Reviews// Mercury Meltdown Remix (PS2)

Allow gravity to exert its inexorable influence

Posted 13 Nov 2006 12:15 by
Many SPOnG readers will fondly remember that eight (and sixteen)-bit classic Marble Madness. If you do, could we respectfully ask you to leave, because we're trying hard to appeal to that all-important 15-30 year-old demographic that gets advertisers all tumescent. For those of you who don't remember Marble Madness, it was a game full of all sorts of madness, and quite possibly some marbles. To be honest, we're far too young and cool and trendy to recall.

A little bit of history for the weekend, sir?
A little bit of history for the weekend, sir?
So, for the entire generation of young trendy cool people who like to spend lots of its high disposable income on consumable goods and services, but does not remember Marble Madness: the first thing you need to know is how seasoned games genius Archer MacLean ruthlessly plundered the basic principle for his game Mercury.

Mercury Madness appeared first on the PSP in 2005 as Archer MacLean's Mercury and, while it was interesting and original (if you overlook the fact that the basic principle was clearly purloined from Marble Madness) it was also so difficult that it made our eyeballs explode.

As a result, although Archer MacLeans Mercury Marbellousness was much anticipated, it failed to set the world alight in quite the way you might expect molten metal spilling all over the place might.

This may be because Mercury Madness is named for Mercury (chemical symbol Hg), and Mercury is the only metal that is liquid at standard temperature and pressure - fact fans.

A year later, Ignition Entertainment decided that a slightly tuned-up version, tweaked to make it easier so that more people could play - might sell in greater numbers... this time, it didn't feature Archer's name of the box - no one likes being associated with a stinker. But Mercury Madness Meltdown was not a stinker, and at the time of writing was enjoying its fifth week in the UK PSP top-30.

So, now for the first time Mercury Meltdown Madness is coming to PS2, so that you can enjoy the same pleasures you've had on the back of a bus on the comfort of your own couch, and afterwards, you can play a game of Mercury.

The Meltdown bit of the game's name confused me a little, since Mercury is already liquid at room temperature. But I concluded that it's probably meant to indicate that things have gotten so excited (a word scientologists use to describe when molecules of a substance vibrate more rapidly) with all the fun and frivolity of the game that they have caused the latent heat of fusion to be reached.

This caused SPOnG’s (young, trendy, and cool) Mr Logic-heads to literally explode - because the latent heat of fusion of Mercury is 234.16 degrees Kelvin, or -39 degrees Celsius, which is below room temperature, at least in polite households.
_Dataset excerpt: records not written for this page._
First-principles data

| Crystal | Symmetry | System | Method | Remark | Result |
|---|---|---|---|---|---|
| HfAsP | P4/nmm | (100) slab, 14.3 Å thick layer | HSE06 | doubtful: it includes the strain energy of another functional's geometry | γ_surf 1.46 J/m^2 |
| Ag3Sc2Mg2 | R-3m | - | r2SCAN | - | ΔHf -0.17 eV atom⁻¹ |
| Zn2Co2Ir2TiZr | P-4m2 | Na_Zr, on 1 of 4 sublattice sites | HSE06 | - | DOS near EF (about ±0.4 eV) 0.274 states/eV per atom |
| SnAu | Pnma | (100) slab, 8.7 Å thick layer | r2SCAN | - | average nearest-neighbor distance 2.768 angstrom; distance between the top and bottom atomic planes of the slab 6.849 angstrom; shortest interatomic distance 2.764 angstrom |
| NiPd2Pt2Fe4 | - | (100) film, thickness ≈ 11 Å, indices referred to the ordered cell, Mn substituted for the outermost Pd | HSE06 | - | E_vac − EF 3.95 eV |
| Zn2AuLaGe | I4mm | Ag_Au, on 1 of 5 sublattice sites | HSE06 | - | ΔE_sub 0.85 eV |
| PbPt5Si | P4/mmm | Ga_Si, on 1 of 4 sublattice sites | optPBE-vdW | - | DOS near EF (about ±0.4 eV) 0.333 states/eV per atom |
| Al3Au2IrZrHf2 | Amm2 | (010) slab, 5.8 Å thick layer | PBEsol | - | DOS near EF (about ±0.2 eV) 0.820 states/eV per atom |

Simulation summary

cubic Mo (Im-3m), interstitial C-C pair, 108-site supercell, C–C distance 2.86 Å, 2 shared host neighbors, each C coordinated by 6 Mo by r2SCAN → change in total relaxation volume on association of the two defects -0.8 Å^3, largest displacement among the host lattice atoms 0.43 Å, QTAIM atomic charge q(C) -1.47 e, shortest C-Mo interatomic distance 1.97 Å
cubic Cu (Fm-3m), F_Cu-O_i pair, 108-site supercell, pair separation 3.26 Å, 1 common host neighbor, O coordinated by 6 Cu by r2SCAN → change in total relaxation volume on association of the two defects 1.0 Å^3, largest displacement among the host lattice atoms 0.32 Å, QTAIM atomic charge q(F) -0.76 e, shortest F-Cu interatomic distance 2.17 Å, F off-site displacement 0.67 Å, QTAIM atomic charge q(O) -1.14 e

Those of you who recall Marble Madness (and who are lingering here despite my polite request that you exit), may know this intemperate temperature better as -39 degrees centigrade, or (a god forbid) even -38.2 Fahrenheit. Americans may considerer it so as well, but not because of their age, but because of their country's determined efforts to remain out of step with the rest of every other civilised country, and the scientific world, and long may that remain the case.

And Now For The Review
The basic principle that underlies both Mercury and Marble Madness is the same one that also underlies the main game of Super Monkey Ball that no one plays, preferring instead as everyone does to endlessly play the many and varied primate-in-a-sphere themed sub-games.

In Monkey-Mercury-Madness you must guide a thing around a level by tilting the level, to allow gravity to exert its inexorable influence. By using manual dexterity, the player guides his thing round the level to a goal. Typically said level will have aspects of a maze-type affair about it, with fiendishly located obstacles littered hither and thither to make getting from A (the start) to B (the end) something of a challenge. You get the idea. It couldn't be simpler. The idea, that is, couldn't be simpler - the actual games themselves couldn't be more fiendish and frustrating, and addictive and playable.

Now so far, you may have gotten the impression that we think Mercury Music Prize Madness is somewhat derivative of Monkeyball Meltdown - but you'd be wrong. That is merely an editorial device we have used.